2) On the merits of relying upon published illustrations/descriptions
of fossils as opposed to going to see specimens for yourself, let me
put in my $0.02 based on my own experimence as somebody who relies
mainly upon measurements of specimens for the kind of research I do.
When necessary, I do use published data or illustrations of fossils
in extracting measurements. However, I have learned that not
everybody measures specimens the same way, using the same protocols
and anatomical reference points--and seldom do publications explictly
describe how measurements were made. Consequently if I were to
compile a table of published data on, say, pedal phalanx lengths of a
variety of dinosaur taxa, there would be some uncertainty about how
much variability within/across taxa is actually due to real
variability, and how much is due to variability in measurement methods
among different researchers. If I try to measure the length of a
phalanx from a drawing or a photograph, I worry about whether I'm
getting bogus numbers due to the way the specimen was drawn or
photographed. So whenever possible, I like to measure the specimens
myself, so that I can be sure that they were all measured the same
way.
This kind of problem is even worse for the other kind of dinosaur
fossil I routinely measure, fossilized footprints. A print isn't a
fixed anatomical structure like a phalanx or a femur, but rather the
record of the interaction of an anatomical structure with a
sedimentary substrate. Very often what a footprint looks like in a
photo depends on how the photo was made, and what a print looks like
in a drawing depends on how the artist sees the print. Drawing a
dinosaur footprint is freuently as much an exercise in interpretation
as in documentation. This doesn't necessarily mean that the person
who originally made and published a drawing was a twit or a knave. It
simply means that it is necessary for me to convince myself that I can
"see" in the footprint the same things that the original describer
did. Furthermore, for both footprints and bones a photograph or a
drawing may not adequately capture the three-dimensional shape of the
original. Consequently I always like to see the actual footprint, or
at least a cast thereof, when I try to interpret its anatomy.
****
■ **TASK GOAL**
According to the passage on measuring dinosaur fossils, what does the look of a footprint in a drawing depend on?
****
Relaxed point defects in BaSr3Ti4O12 (I4mm)

Each is one defect in a periodic cell, named by the atoms that it adds and removes. Nearby atoms may have rearranged, and its site needn't be the most stable one. Unless it was free, the lattice is the bulk crystal's, which may come from another functional.

Rh in place of one Ti atom (Ba4O48RhSr12Ti15, charge -1), loosely relaxed in r2SCAN:
80
Lattice="-7.8444 7.8444 0 7.8444 7.8444 0 0 7.8444 -7.9272" pbc="T T T"
Ba 0.01 7.849 -7.912
O -1.983 9.827 -7.863
O 1.975 9.829 -7.869
O -5.878 13.705 -7.864
O -1.996 13.711 -7.861
O 1.971 13.707 -7.868
O 5.845 13.703 -7.857
Ba 0.019 15.704 -7.926
O -1.99 17.674 -7.864
O 1.993 17.682 -7.837
Ti -1.939 9.807 -5.952
Ti -5.845 13.725 -5.952
Ti -1.926 13.728 -5.967
Ti 1.998 13.726 -5.954
Ti 5.914 13.723 -5.963
Ti -1.936 17.652 -5.959
O -0.024 5.869 -5.88
O -1.994 7.842 -5.876
O 1.954 7.833 -5.891
O -3.932 9.784 -5.903
O -0.02 9.817 -5.893
Ti 1.982 9.804 -5.904
O 3.914 9.781 -5.915
O -5.926 11.766 -5.895
O -1.959 11.767 -5.897
O 1.919 11.774 -5.91
O 5.882 11.766 -5.891
O -3.94 13.745 -5.901
O -0.02 13.721 -5.882
O 3.902 13.747 -5.894
O -1.99 15.687 -5.877
O 1.954 15.689 -5.877
O -0.017 17.661 -5.881
Ti 1.994 17.653 -5.948
Sr -3.914 7.843 -3.951
Sr 0.031 7.857 -3.953
Sr 3.925 7.865 -3.951
O 1.922 9.772 -3.974
Sr -7.824 11.756 -3.953
Sr 0.035 11.755 -3.952
Sr 0.018 15.7 -3.956
O -1.958 5.906 -3.899
O 1.92 5.887 -3.916
O -5.911 9.781 -3.908
O -1.966 9.78 -3.917
O 5.905 9.78 -3.908
Ba 3.91 11.749 -3.933
Ba -3.922 11.769 -3.94
O -1.953 13.751 -3.901
O 1.923 13.759 -3.911
Ti -1.938 5.885 -2.004
Ti 1.984 5.908 -1.995
O 1.993 7.795 -1.97
Ti -5.877 9.805 -1.971
Ti -1.935 9.806 -2.002
O -0.057 9.829 -1.977
Ti 5.868 9.801 -1.987
Ti -1.94 13.73 -2.007
Ti 1.978 13.709 -1.988
O -0.006 1.978 -1.947
O -1.948 3.929 -1.906
O 1.933 3.921 -1.915
O -3.93 5.895 -1.912
O -0.014 5.863 -1.939
O 3.917 5.878 -1.913
O -5.868 7.844 -1.94
O -2.002 7.842 -1.927
O 5.86 7.834 -1.927
O -3.932 9.795 -1.92
Rh 1.959 9.805 -1.945
O 3.97 9.786 -1.914
O -1.965 11.769 -1.906
O 1.927 11.816 -1.92
O -0.019 13.714 -1.935
Sr 0.029 3.911 -0.009
Sr -3.913 7.857 -0.006
Sr 3.935 7.85 -0.012
Sr -3.918 11.756 -0.005
Sr 0.025 11.763 -0.01
Sr 3.933 11.761 -0.011

Rh in place of one Ti atom (Ba4O48RhSr12Ti15, charge +1, atomic moments summing to 1.9 μB), loosely relaxed in r2SCAN:
80
Lattice="-7.8444 7.8444 0 7.8444 7.8444 0 0 7.8444 -7.9272" pbc="T T T"
Ba 0 7.843 -7.892
O -1.982 9.827 -7.865
O 1.966 9.834 -7.88
Sr -3.876 11.767 -7.916
Sr 0.001 11.764 -7.914
O -1.999 13.712 -7.863
O 1.966 13.72 -7.872
O 5.842 13.704 -7.86
Sr -3.883 15.695 -7.909
Ba 0.001 15.691 -7.888
Sr 3.967 15.69 -7.917
O -1.991 17.671 -7.87
O 1.987 17.678 -7.865
Sr -3.883 19.607 -7.914
Sr -0.009 19.625 -7.904
O 1.957 21.517 -7.874
Ti -1.932 9.809 -5.961
Ti 1.993 9.806 -5.979
Ti -5.849 13.727 -5.972
Ti -1.927 13.73 -5.969
Ti 1.995 13.728 -5.971
Ti 5.914 13.726 -5.963
Ti -1.931 17.654 -5.967
O -0.021 5.865 -5.872
O -1.997 7.842 -5.873
O 1.954 7.841 -5.889
O -3.941 9.784 -5.905
O -0.018 9.82 -5.887
O 3.907 9.785 -5.918
O -5.927 11.763 -5.878
O -1.956 11.769 -5.899
O 1.918 11.769 -5.905
O 5.883 11.766 -5.896
O -3.945 13.746 -5.904
O -0.019 13.717 -5.874
O 3.897 13.745 -5.897
O -1.995 15.69 -5.873
O 1.954 15.692 -5.856
Ti 1.996 17.649 -5.934
O -0.014 17.667 -5.883
Sr -3.884 7.847 -3.987
Sr 0.016 7.847 -3.99
Ba -3.896 11.767 -3.958
Sr 0.01 11.763 -3.982
Sr -3.9 15.703 -3.972
Sr 0.001 15.696 -3.993
Sr -0.003 19.61 -3.981
O -1.963 5.91 -3.895
O 1.928 5.926 -3.884
O -5.912 9.787 -3.9
O -1.964 9.776 -3.908
O 1.919 9.773 -3.932
O 5.91 9.781 -3.905
Ba 3.934 11.747 -3.941
O 1.919 13.724 -3.884
O -1.952 13.754 -3.896
Ti 1.983 5.824 -1.995
Ti -1.928 5.884 -2.006
Ti -5.86 9.807 -2
Ti -1.96 9.806 -2.007
O -0.03 9.818 -1.971
Rh 1.976 9.802 -1.967
Ti 5.924 9.805 -2.003
Ti -1.925 13.729 -2.005
Ti 1.988 13.798 -1.999
O -0.002 1.976 -1.94
O -1.946 3.925 -1.903
O 1.931 3.93 -1.919
O -3.957 5.861 -1.902
O -0.012 5.894 -1.935
O 3.888 5.919 -1.911
O -5.876 7.834 -1.936
O -2.022 7.845 -1.924
O 5.866 7.84 -1.926
O 1.968 7.905 -1.93
O -3.948 9.797 -1.922
O 3.939 9.785 -1.91
O 1.925 11.693 -1.911
O -1.982 11.764 -1.904
O -0.008 13.673 -1.926

Rh in place of one Ti atom (Ba4O48RhSr12Ti15, charge +3, atomic moments summing to 3.6 μB), relaxed in r2SCAN:
80
Lattice="-7.8444 7.8444 0 7.8444 7.8444 0 0 7.8444 -7.9272" pbc="T T T"
Ba -0.005 7.832 -7.911
O -1.999 9.822 -7.87
O 1.971 9.831 -7.881
Sr -3.89 11.789 -7.926
O -5.884 13.694 -7.868
O -1.994 13.709 -7.861
O 1.963 13.703 -7.867
O 5.847 13.705 -7.859
Ba 0 15.687 -7.913
Sr 3.957 15.667 -7.926
O -2 17.668 -7.865
O 1.97 17.677 -7.901
Sr -0.002 19.632 -7.922
Ti -1.929 9.808 -5.973
Ti 1.988 9.809 -6.026
Ti -5.853 13.73 -5.973
Ti -1.932 13.728 -5.968
Ti 1.991 13.722 -5.972
Ti 5.909 13.723 -5.965
Ti -1.937 17.652 -5.967
O -0.018 5.869 -5.873
O -1.995 7.846 -5.87
O 1.952 7.852 -5.865
O -0.009 9.814 -5.872
O 3.896 9.782 -5.897
O -1.951 11.763 -5.904
O 1.915 11.757 -5.888
O 5.888 11.764 -5.899
O -3.941 13.749 -5.91
O -0.016 13.717 -5.876
O 3.902 13.745 -5.904
O -1.993 15.689 -5.872
O 1.956 15.693 -5.873
Ti 1.991 17.647 -5.903
O 3.897 17.63 -5.915
O -0.013 17.661 -5.879
O 1.919 19.604 -5.897
Sr 0.01 3.942 -3.967
Sr -3.877 7.826 -3.973
Sr 0.007 7.826 -3.961
Ba -3.9 11.782 -3.953
Sr 0.007 11.786 -3.958
Sr -3.887 15.667 -3.961
Sr 0.006 15.672 -3.969
O -1.958 5.904 -3.899
O 1.927 5.917 -3.89
O -5.909 9.784 -3.914
O -1.944 9.784 -3.894
O 1.922 9.779 -3.855
O 5.885 9.78 -3.895
Ba 3.931 11.771 -3.938
O 1.923 13.74 -3.892
O -1.951 13.753 -3.9
Ti 1.988 5.823 -2
Ti -1.926 5.883 -2.003
Ti -5.85 9.808 -2.011
Ti -1.986 9.802 -2.006
Rh 1.967 9.805 -1.953
Ti 5.973 9.807 -2
Ti -1.924 13.731 -2.003
Ti 1.992 13.801 -2.005
O -0.001 1.978 -1.949
O -1.968 3.913 -1.901
O 1.933 3.919 -1.92
O -3.951 5.881 -1.905
O -0.013 5.868 -1.94
O 3.894 5.905 -1.909
O -5.874 7.848 -1.942
O -2.002 7.848 -1.931
O 1.968 7.887 -1.93
O 5.839 7.851 -1.927
O -3.937 9.795 -1.93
****
■ **EXERCISE OUTPUT**
How the artist sees the print.